## TASK REQUIREMENTS
Please list everything that appears in parentheses in the text on multi-agent systems below, in order of appearance.

## READING PASSAGE
------------

A multi-agent system consists of multiple agents. Although agents are autonomous, in order to accomplish complex tasks, they need to communicate with one another and cooperate together. The advantage of using multi-agents is that it offers a bouquet of multiple solutions and multiple services. For every communication, there is one agent sending request (called requestAgent) and multiple agents serving the request (called serviceAgent). The requestAgent may broadcast its request with the service it is expecting, then serviceAgents receive the request, based on the parameter of the request, they check their available service, if their service meets the request, they respond to the requestAgent. The requestAgent may receive multiple replies from the serviceAgents; however, it chooses the most appropriate serviceAgent to perform its task.

Our multi-agents system architecture draws from the knowledge and theories of service oriented architecture (see Fig. 1a.) well established in the literature29, 30, whereby services can be provided locally or outsourced to external service providers. Our architecture uses the simple object access protocol (SOAP) standard (a message exchange standard that supports service communication) and web service definition language (WSDL) standard that allows a service interface and its binding definitions. The binding maps the abstract interface to a set of protocols that specifies how (or rules) to communicate with a web service, a fundamental ingredient of web-based applications, including e-commerce systems.

------------

## RECORDS PROVIDED

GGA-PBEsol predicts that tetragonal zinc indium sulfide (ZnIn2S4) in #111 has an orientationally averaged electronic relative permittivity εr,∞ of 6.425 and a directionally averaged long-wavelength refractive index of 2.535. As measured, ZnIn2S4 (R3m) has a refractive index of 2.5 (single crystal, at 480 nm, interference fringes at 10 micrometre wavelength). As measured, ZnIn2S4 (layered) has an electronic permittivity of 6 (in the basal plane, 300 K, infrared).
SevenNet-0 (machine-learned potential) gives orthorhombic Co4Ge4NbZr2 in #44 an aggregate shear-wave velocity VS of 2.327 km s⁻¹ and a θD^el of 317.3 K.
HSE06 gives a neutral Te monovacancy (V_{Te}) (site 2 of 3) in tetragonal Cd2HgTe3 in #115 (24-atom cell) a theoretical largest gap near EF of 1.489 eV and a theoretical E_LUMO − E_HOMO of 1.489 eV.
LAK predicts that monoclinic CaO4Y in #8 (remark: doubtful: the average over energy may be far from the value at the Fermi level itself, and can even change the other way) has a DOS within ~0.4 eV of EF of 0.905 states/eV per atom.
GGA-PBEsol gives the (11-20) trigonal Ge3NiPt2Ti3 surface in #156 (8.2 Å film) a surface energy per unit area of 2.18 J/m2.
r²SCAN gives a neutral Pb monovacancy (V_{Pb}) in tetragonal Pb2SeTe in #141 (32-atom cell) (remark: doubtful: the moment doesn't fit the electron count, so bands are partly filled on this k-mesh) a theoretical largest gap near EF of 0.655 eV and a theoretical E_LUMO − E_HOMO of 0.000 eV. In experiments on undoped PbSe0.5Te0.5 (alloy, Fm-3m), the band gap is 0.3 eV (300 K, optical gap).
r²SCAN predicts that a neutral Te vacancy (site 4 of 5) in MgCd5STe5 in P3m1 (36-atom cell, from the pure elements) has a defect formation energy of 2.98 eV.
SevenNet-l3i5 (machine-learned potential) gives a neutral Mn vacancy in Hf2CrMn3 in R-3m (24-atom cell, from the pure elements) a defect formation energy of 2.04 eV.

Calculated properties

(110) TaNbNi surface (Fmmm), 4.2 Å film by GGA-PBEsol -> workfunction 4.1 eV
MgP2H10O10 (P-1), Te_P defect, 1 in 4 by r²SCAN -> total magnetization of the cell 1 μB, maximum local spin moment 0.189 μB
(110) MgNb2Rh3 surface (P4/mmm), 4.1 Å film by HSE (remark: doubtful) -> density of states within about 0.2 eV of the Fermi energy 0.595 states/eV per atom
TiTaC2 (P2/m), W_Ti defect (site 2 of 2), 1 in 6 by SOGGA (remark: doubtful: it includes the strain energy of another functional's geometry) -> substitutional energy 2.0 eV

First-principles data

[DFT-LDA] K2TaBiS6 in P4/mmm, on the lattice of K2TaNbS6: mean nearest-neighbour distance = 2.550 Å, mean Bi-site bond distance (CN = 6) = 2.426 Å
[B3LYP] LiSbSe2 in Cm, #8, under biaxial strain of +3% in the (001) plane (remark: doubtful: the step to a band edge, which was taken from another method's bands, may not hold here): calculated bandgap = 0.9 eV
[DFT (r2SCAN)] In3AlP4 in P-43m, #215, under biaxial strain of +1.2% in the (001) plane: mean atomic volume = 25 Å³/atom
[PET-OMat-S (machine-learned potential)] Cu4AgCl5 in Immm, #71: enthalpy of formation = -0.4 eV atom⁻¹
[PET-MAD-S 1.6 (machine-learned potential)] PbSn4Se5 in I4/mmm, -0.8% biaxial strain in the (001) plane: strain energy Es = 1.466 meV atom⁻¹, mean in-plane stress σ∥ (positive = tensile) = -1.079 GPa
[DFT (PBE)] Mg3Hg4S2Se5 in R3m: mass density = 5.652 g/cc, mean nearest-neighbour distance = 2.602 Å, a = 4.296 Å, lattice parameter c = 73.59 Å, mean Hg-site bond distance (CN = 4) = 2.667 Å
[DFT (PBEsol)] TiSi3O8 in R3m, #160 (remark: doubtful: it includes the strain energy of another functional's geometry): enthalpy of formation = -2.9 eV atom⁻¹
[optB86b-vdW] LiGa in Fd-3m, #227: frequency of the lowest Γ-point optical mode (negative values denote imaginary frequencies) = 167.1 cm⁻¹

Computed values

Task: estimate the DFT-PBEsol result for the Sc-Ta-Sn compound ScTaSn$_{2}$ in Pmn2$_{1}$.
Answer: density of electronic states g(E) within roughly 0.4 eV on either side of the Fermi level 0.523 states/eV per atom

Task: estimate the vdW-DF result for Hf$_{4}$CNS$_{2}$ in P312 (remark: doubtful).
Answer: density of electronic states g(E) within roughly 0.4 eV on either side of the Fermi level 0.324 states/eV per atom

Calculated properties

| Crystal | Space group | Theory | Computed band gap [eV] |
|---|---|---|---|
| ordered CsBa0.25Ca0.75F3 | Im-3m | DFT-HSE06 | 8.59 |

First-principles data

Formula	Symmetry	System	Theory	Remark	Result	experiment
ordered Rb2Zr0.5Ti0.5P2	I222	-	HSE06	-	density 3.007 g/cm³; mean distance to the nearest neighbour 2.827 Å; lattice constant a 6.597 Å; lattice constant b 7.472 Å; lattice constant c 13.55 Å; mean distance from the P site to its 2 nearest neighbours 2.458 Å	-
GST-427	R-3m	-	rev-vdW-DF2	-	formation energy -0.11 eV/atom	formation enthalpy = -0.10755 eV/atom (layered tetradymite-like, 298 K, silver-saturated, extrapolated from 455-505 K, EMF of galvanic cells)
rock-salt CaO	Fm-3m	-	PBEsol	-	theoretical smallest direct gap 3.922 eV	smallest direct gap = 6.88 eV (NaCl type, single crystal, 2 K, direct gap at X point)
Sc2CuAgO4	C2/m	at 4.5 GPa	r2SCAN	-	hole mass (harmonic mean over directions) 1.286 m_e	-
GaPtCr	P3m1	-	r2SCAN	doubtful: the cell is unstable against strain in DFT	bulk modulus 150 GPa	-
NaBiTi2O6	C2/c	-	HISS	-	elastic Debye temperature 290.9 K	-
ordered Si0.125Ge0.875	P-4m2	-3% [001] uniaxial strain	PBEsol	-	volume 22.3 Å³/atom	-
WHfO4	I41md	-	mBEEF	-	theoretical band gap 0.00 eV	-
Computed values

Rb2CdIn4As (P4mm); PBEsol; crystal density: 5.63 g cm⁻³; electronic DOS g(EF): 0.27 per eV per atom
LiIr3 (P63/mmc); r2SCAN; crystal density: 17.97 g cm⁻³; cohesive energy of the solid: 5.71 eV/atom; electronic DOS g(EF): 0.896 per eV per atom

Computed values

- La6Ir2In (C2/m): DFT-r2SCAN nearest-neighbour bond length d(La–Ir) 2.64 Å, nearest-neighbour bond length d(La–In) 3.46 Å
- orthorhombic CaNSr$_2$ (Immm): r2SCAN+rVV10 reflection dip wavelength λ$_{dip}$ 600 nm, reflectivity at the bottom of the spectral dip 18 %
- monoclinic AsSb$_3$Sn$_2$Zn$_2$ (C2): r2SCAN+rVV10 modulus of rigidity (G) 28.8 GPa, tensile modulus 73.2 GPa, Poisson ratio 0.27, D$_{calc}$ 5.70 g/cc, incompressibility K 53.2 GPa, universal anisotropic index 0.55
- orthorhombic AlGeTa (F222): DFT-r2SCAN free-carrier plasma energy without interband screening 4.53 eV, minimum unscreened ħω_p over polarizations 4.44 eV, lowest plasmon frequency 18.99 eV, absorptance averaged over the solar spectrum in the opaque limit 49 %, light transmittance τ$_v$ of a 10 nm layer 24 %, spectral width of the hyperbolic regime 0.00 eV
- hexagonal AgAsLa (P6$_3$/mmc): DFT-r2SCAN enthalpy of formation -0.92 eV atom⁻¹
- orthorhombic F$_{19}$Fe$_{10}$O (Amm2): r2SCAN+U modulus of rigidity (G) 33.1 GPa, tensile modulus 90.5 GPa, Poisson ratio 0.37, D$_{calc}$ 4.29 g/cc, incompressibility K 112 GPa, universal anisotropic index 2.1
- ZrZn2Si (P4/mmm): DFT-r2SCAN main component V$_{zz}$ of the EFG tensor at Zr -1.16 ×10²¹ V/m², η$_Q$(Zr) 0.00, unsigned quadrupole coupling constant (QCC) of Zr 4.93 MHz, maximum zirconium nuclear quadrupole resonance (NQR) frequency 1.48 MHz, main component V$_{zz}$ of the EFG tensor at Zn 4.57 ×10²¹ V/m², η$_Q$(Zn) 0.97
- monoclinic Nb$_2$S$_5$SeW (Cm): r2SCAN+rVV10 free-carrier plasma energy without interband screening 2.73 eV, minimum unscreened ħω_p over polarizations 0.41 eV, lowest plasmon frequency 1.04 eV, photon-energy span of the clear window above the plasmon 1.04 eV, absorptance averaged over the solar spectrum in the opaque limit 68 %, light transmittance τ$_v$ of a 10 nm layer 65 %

------------

## SOLUTION TO THE EXERCISE
- called requestAgent
- called serviceAgent
- see Fig. 1a.
- SOAP
- a message exchange standard that supports service communication
- WSDL
- or rules